As the Chinese New Year approaches it’s time to say good bye to the year of the Rabbit. As with all things Chinese it’s not without confusion as there are no native species of rabbit in China, so while the West calls it the Year of the Rabbit, it is in fact the Year of the Hare. There are several native species of Hare and at the time the names were handed out, there were no rabbits in the country.
So let’s take a quick look back on the Year of the Rabbit and the interesting things that happened here.
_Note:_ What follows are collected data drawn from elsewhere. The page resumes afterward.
Within ML-DFT-r2SCAN, C7H4Cu2N6 [P212121] is found to have an electronic contribution to the dielectric constant from r2SCAN of 3.7.
monolayer MoTe₂ on an Au(111) electrode was studied in ML-r2SCAN+rVV10, where its unrelaxed work of adhesion equals 0.8 J m⁻².
Within ML-DFT-r2SCAN, PtTa₄W₃(110) [Pmmm] is found to have a work function of 4.6 eV.
BaBi₂CdRb₂(001) [P2₁] was studied in ML-r2SCAN+rVV10, where its E_vac − E_VBM equals 2.2 eV.
C₈H₆CrO₄ [P-1] was studied in ML-DFT-HSE06, where its predicted bandgap energy equals 4.1 eV.
β-Al1.25In0.25Ga0.5O3/β-Al1.25In0.5Ga0.25O3 on β-Al0.75Ga1.25O3(−201) was studied in an ML model of a dielectric-dependent hybrid + SOC (remark: this method failed a lab check), where its barrier height for holes going from β-Al₁.₂₅In₀.₂₅Ga₀.₅O₃ to β-Al₁.₂₅In₀.₅Ga₀.₂₅O₃ equals -0.3 eV.
amorphous Zr39Zn35Sn26 oxide was studied in ML-r2SCAN+rVV10 (remark: a learned potential made the glass), where its E equals 121 GPa.
Bi₃Te [Pm-3n] was studied in ML-DFT-r2SCAN, where its αV/3 at 300 K equals 19 10⁻⁶/K.
Within ML-DFT-r2SCAN, Ca₃Ge₈La₄Mn₂Rh₇ [P-1] is found to have a predicted bandgap energy of 0.0 eV.
B₆Mg₃O₂₅Ta₂V₄ [I-4] was studied in ML-DFT-HSE06, where its high-frequency dielectric constant equals 4.2.
Ge–Mg–O–N glass (29.7 at.% Ge, 12.7 at.% Mg, 28.2 at.% O and 29.3 at.% N) was studied in ML-r2SCAN+rVV10 (remark: a learned potential made the glass), where its ΔEf equals -1.3 eV per atom.
Within ML-DFT-r2SCAN, non-crystalline CoZrB (atomic ratio Co:Zr:B = 74:6:20) (remark: a learned potential made the glass; the modulus is about 15% above a fully relaxed glass's) is found to have an E of 174 GPa.
Within ML-DFT-r2SCAN, amorphous SiO₂/HfO₂ with a mixed-oxide dipole layer (75% Po, 25% Lu) (remark: a learned potential made the glass; this method failed a lab check; the HfO2 is largely crystalline) is found to have a Vth shift of -0.77 V.
As₇CuMn₇Rh₈Si [P-62m] was studied in ML-DFT-r2SCAN, where its intrinsic resistivity at 300 K equals 72 μΩ-cm.
the InAlAs (In content 31.25%)–InAlAs (In content 50%) heterointerface, (110) orientation, at the in-plane lattice constant of InP was studied in ML-HSE06 + SOC (remark: this method failed a lab check), where its barrier height for holes going from In₀.₃₁₂₅Al₀.₆₈₇₅As to In₀.₅Al₀.₅As equals 0.0 eV.
The (010) surface of Pd2GaSb [Cmcm] was studied in ML-RPBE, where its RPBE-calculated carbon adsorption energy ΔE_C* equals 4.2 eV.
Within ML-DFT-r2SCAN, TiRu on Si(110) is found to have an interface energy E_int of 0.8 J m⁻².
Within ML-r2SCAN+rVV10 with HSE06 band edges, Hᵢ in Te [R-3] (remark: further charges may be stable) is found to have a (0/1+) level relative to the valence band maximum of 0.6 eV.
Within ML-r2SCAN and r2SCAN+rVV10, Cd₅P₄ [Cmce] is found to have a static k value of 27.
a film of TaN(100) (Fm-3m) on Cu₆Sn₅(110) (C2/c) was studied in ML-r2SCAN+rVV10 (remark: this method failed a lab check), where its work of separation equals 1.7 J m⁻².
Within ML-r2SCAN+rVV10 with HSE06 band edges, the MgSe(100) (Fm-3m)/BaO₂H₂(001) (P2₁/c) heterojunction is found to have a barrier height for holes going from MgSe to BaO₂H₂ of 2.6 eV.
Within ML-r2SCAN+rVV10, a bilayer of LiOs₂NH₂Br (remark: this method failed a lab check) is found to have a work of separation of 0.38 J m⁻².
BaLi₂Mg₃ [P6/mmm] was studied in ML-DFT-PBEsol, where its predicted bandgap energy equals 0.0 eV.
Ni2BeO3 [P21] was studied in ML-DFT-r2SCAN, where its predicted bandgap energy equals 1.7 eV.
GaMoO₆Pb₂(001) [P2₁/c] was studied in ML-r2SCAN+U, where its surface formation energy equals 0.7 J m⁻².
Within ML-DFT-r2SCAN, Ag27Pb2Sn24As4 [R-3m] is found to have a shear modulus of 20 GPa.
Within ML-r2SCAN with HSE06's shift, TaGeSe glass (atomic ratio Ta:Ge:Se = 6:11:83) (remark: a learned potential made the glass; this method failed a lab check) is found to have a predicted Tauc optical gap of 1.6 eV.
Within ML-DFT-r2SCAN, Ag₃GeMg(31-1) [C2/c] is found to have a work function of 4.3 eV.
BiGaSe3 [P61] (temperature: 300) was studied in ML-r2SCAN+rVV10, where its directionally averaged lattice thermal conductivity κl at 300 K for a monoisotopic composition (Peierls–Boltzmann equation, r2SCAN) equals 1.0 W m-1 K-1.
OP₃Sr₃Ta [Pnma] was studied in ML-DFT-r2SCAN, where its valence-band hole effective mass equals 1.2 m0.
RuAl(110) on YAlO3(010) (orthorhombic perovskite structure) was studied in ML-r2SCAN+rVV10 with HSE06 band edges, where its n-type barrier height equals 3.9 eV.
InSiAsS glass (atomic ratio In:Si:As:S = 29:29:10:32) was studied in ML-r2SCAN with HSE06's shift (remark: a learned potential made the glass; this method failed a lab check), where its predicted Tauc optical gap equals 1.0 eV.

The behavior that shocked the world
Little Yue Yue became the unluckiest girl in the world, when she was hit by a passing car and then ignored as she lay dying in the street by 18 passersby, only to be run over once again before a street cleaner came to her rescue. It placed a spotlight on the lack of civic responsibility and care from Chinese citizens to other Chinese, and led to Shenzhen introducing a law requiring people to help others in distress.
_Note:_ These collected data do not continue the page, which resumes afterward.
# Properties predicted by machine learning for possibly hypothetical materials (not first-principles results)

RaTa2O6 [Pnma], Ra–Ta exchange defect, charge: 0 / ML-r2SCAN / energy cost of swapping two nearby atoms 6.68 eV
(001)-oriented W9Si surface [P4/mmm] / ML-r2SCAN / work function Φ 4.83 eV
Cd(0001) coating on GaN(11−20) / ML-r²SCAN+rVV10 with HSE06 band edges / Schottky barrier Φn 1.11 eV
InCu8Ag3Au4 [P4/mmm] / ML-r2SCAN / estimated electronic band gap 0.00 eV
Ba12Al14O33 [P1] / ML-r2SCAN / mh 16.5 mₑ
(010)-oriented Mg2ZnSe2S surface [P2_1], from the bulk band edges / ML-HSE06 / ionization potential 6.89 eV
interface of In0.0625Al0.875Ga0.0625N with AlGaN (12.5% Al) on a (0001) ZnO substrate / ML-HSE06 + SOC (remark: this method failed a lab check) / ΔEv (In0.0625Al0.875Ga0.0625N relative to Al0.125Ga0.875N) -0.37 eV
ZrMo2 contact to Si(001), with Pt segregation / ML-r²SCAN with HSE06 band edges (remark: this method failed a lab check) / Schottky barrier Φn 0.42 eV
(011)-oriented LaMo16Au7 surface [Fmmm] / ML-r2SCAN / work function Φ 4.10 eV
CsGeBi [C222_1] / ML-r2SCAN / incompressibility 11.8 GPa
In(101) (I4/mmm) contact to Cs2O(0001) (R-3m) / ML-r²SCAN+rVV10 with HSE06 band edges (remark: this method failed a lab check) / Schottky barrier Φn 1.65 eV
MgSe2O5 [Pbcn], S_O center, defect formation energy minimized over growth conditions / ML-r²SCAN with HSE06 band edges (remark: further charges may be stable) / formation energy with the Fermi level at midgap 4.24 eV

The real estate market began to falter
There’s a common myth that real estate prices must always increase and despite what’s happened in the West over the last 4 years thanks to this ridiculousness, it hasn’t stopped real estate from soaring to new highs in China. In the last 3 months of the year this idea began to grind to a halt, with houses and apartments in Tier 1 cities now so far beyond the budgets of those working in them – the realization began to set in, driven by government policy, that perhaps those houses weren’t really worth what they were selling for.
Shenzhen delivered the Universiade Games
Shenzhen finally crawled out from under the skirts of the other mega-cities in China and hosted the Universiade games. The event may not be considered of enormous importance internationally, but the local authorities delivered an amazing spectacular that the city could be truly proud of. Demonstrating once again that when China is committed to doing something, it gets done.
Communism Didn’t Die
In fact here in China communism celebrated its 90th birthday, it may not resemble Karl Marx’s ideal anymore but communism is alive and kicking. And to prove it, China held a party for a party.
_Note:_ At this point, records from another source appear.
amorphous La59Si41 oxynitride with 13% N; ML-r2SCAN with HSE06's shift (remark: a learned potential made the glass; this method failed a lab check); predicted Tauc gap 4.66 eV
amorphous Mo53P47 oxide; ML-r2SCAN with HSE06's shift (remark: a learned potential made the glass; this method failed a lab check); predicted Tauc gap 3.91 eV
amorphous Zr62Si22Hf16 oxide; ML-r2SCAN with HSE06's shift (remark: a learned potential made the glass; this method failed a lab check); predicted Tauc gap 5.31 eV
glassy Bi0.44S0.37As0.15Te0.04; ML-r2SCAN with HSE06's shift (remark: a learned potential made the glass; this method failed a lab check); predicted Tauc gap 1.04 eV
glassy Zr0.87Bi0.08Te0.05Ox; ML-r2SCAN with HSE06's shift (remark: a learned potential made the glass; this method failed a lab check); predicted Tauc gap 4.44 eV
glassy In0.59Si0.24Ge0.17Ox; ML-r2SCAN with HSE06's shift (remark: a learned potential made the glass; this method failed a lab check); predicted Tauc gap 3.04 eV
glassy B0.39Si0.33Ge0.28Ox; ML-r2SCAN with HSE06's shift (remark: a learned potential made the glass; this method failed a lab check); predicted Tauc gap 6.16 eV
glassy Ti0.55Te0.28Sb0.09Sn0.08; ML-r2SCAN with HSE06's shift (remark: a learned potential made the glass; this method failed a lab check); predicted Tauc gap 2.04 eV
amorphous Zr59Y41 oxide; ML-r2SCAN with HSE06's shift (remark: a learned potential made the glass; this method failed a lab check); predicted Tauc gap 5.20 eV
glassy Ta0.74Hf0.14Nb0.12Ox; ML-r2SCAN with HSE06's shift (remark: a learned potential made the glass; this method failed a lab check); predicted Tauc gap 4.53 eV
glassy silicon boron aluminum oxynitride (Si0.5B0.27Al0.23O0.821N0.619); ML-r2SCAN with HSE06's shift (remark: a learned potential made the glass; this method failed a lab check); predicted Tauc gap 5.25 eV
glassy Sn0.93Te0.04Si0.03; ML-r2SCAN with HSE06's shift (remark: a learned potential made the glass; this method failed a lab check); predicted Tauc gap 0.34 eV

Charitable Twit makes the headlines for all the wrong reasons
An aspiring actress decided to give herself a break by claiming to represent the Red Cross, and then detailing how much money she was spending on a brand new car, partying and clothes. Guo Mei Mei’s lesson was a harsh one as she was pilloried by the whole of China after her micro-blog enraged donors. The truth? She doesn’t work for the Red Cross at all, but sadly that’s not much help to the charity as people didn’t follow the story for long enough to find out, and now assume charity = theft.